Wednesday, January 28, 2009
Wanting to Have a Successful Love Relationship But Don’t Know How? - Try Not to Fall Out of Love
It is a human nature to yearn for anything unavailable, the one we cannot fully posses. We crave for things that are beyond our reach and the same goes with love relationship. But the moment we have it the sooner to lose much of its appeal. There seems to be truth to it. Have you observe one’s obsession of having a nice car, best rest house or even best job? Is one’s insatiable yearning for anything more stops the moment they have those in their possession?
Whatever we highly value and try so hard to acquire tends to lose much of its appeal the moment we have it, right? That’s a reality and the same goes particularly in marriage. Many look back to the courtship as the more satisfying phase of their love relationship. But once settled the love flame begins to fade. Are you all nodding your heads in agreement? It’s ok and I don’t blame you for that for I have been there once in my love relationship.
Raising One’s Perceived” Value”
It came to a point during my marriage relationship, that as soon as I was assured that I’m wanted and needed by my wife, I wanted to be courted by her. However, this 360 degrees twist of role boggles my mind, because the more I feel assured of her devotion, the faster I fall out of love. Ok, it could be unfair to quickly condemn other man to be like me for other maybe having a hard time controlling their emotional tides. Perhaps they may be in great misery over their ebbing for affection from their spouses.
On the other hand, the woman cannot be blamed for being sore over her man’s emergent disinterest in her. She may contain her grievance for a while, trying to understand what and who’s causing his husband’s sudden coldness on her. Usually, it’s a common thing to put the blame perhaps at another woman whom her husband might be having an affair with. As she thinks that she will eventually lose him, her yearning for him grow into mad obsession.
I once had a thought that my wife intentionally makes herself “scarce” to me when it comes to sex, perhaps a tactic for raising her perceived value. “He craves for me more when I’m not available,” as I thought she might be thinking. Well, this trick could be effective at one point but is often short-lived and sometimes, can lead to harmful repercussions. Oftentimes this scheme crates false perception for there’s no real intimacy develops between partners for the relationship is laced with lies.
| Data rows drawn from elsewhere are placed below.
1. Ge2Sb4SeTe7 [Cm], 2D sheet, 1-layer-thick film: rVV10 (remark: doubtful) ionization potential (IP) 5.30 eV
2. zinc-blende GaSb(110) slab, film thickness 13.2 Å: r2SCAN computed min. direct gap 0.811 eV [experiment: bulk GaSb (zincblende, F-43m): band gap 0.81 eV (4 K)]
3. BiNa3(110) slab [Fm-3m], film thickness 5.4 Å: HSE06 computed min. direct gap 0.375 eV [experiment: BiNa3 (monolayer (single triple layer), (001) oriented, P63/mmc): band gap 0.44 eV (monolayer, film, 5 K, scanning tunnelling spectroscopy)]
4. BrPTi, neutral vacant Br site (VBr) in a sheet, supercell size: 36 atoms: r2SCAN (remark: doubtful) total magnetic moment per cell 1 μB
5. HfTa3(010) slab [Cmmm], film thickness 7.1 Å: LDA electronic density of states near the Fermi level (within about 0.2 eV) 1.570 states/eV per atom
6. Ga2SSe, 2D sheet: PW91 computed maximum gap around the Fermi energy 2.184 eV, computed occupied-unoccupied gap 2.184 eV
7. Mg4ZrN4 [P-43m], Cu substituting for Mg (site 2 of 2), 1 in 16: PBE substitution energy 1.81 eV
8. Nb3O10Ta [Pm]: SevenNet-0 (machine-learned potential) atomic volume 18.8 Å^3/atom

Familiarity Breeds Contempt
It is said that familiarity breeds contempt and so probably does security. During courtship, our affection combines with our fear of losing the other person are the driving forces behind one’s effort to please his beloved. But once the challenge is gone, the attraction begins to decline. The very things we do in courtship may have much to do with our feeling of being in love. Our good regard for the other person is sustained by our efforts in always trying to charm him or her. The sweet nothings, the dinners together, the intimate moments, everything helps turn the initial reaction into deep affection.
When you had exchanged “I do’s,” you committed yourselves to love each other and stay together in marriage. Yet with today’s rising number of broken marriages, it’s obvious that keeping this commitment is really hard to “keep.” That is actually the area where you need to focus—commitment.
How to Stay Committed
Commitment means making yourself aware of the other person, and knowing oneself is an important requirement in a love relationship. There has to be a profound understanding between the partners of their obligations to each other and to the union. If we are to continue loving our mates, we must go on courting them, even after feeling assured of their devotion. Go back to the times when both of you were on the stage of courtship. How do you make her feel loved every time she gets messages on her cellular phone? How do you make him feel cared and loved every time you slipped a small notes in his wallet without him knowing it and by chanced read it while looking for a bill in his wallet?
Couples must continually find new expressions of love and concern for each other and their respect for each other, similar to what they do during courtship. Otherwise, they will risk diminishing their feelings and even their respect for each other. You must enjoy making your partner happy for it is the foundation of a healthy union, when one does to another gratifies both of them.
But if someone may object that if being in a relationship is to be such as that painstaking effort, then better stay out of a relationship. Work hard on your maturity until you gain the capacity to share yourself and your life with another. In the meantime, go hug yourself in the corner, have a beer and spare the world of a possible broken love relationship.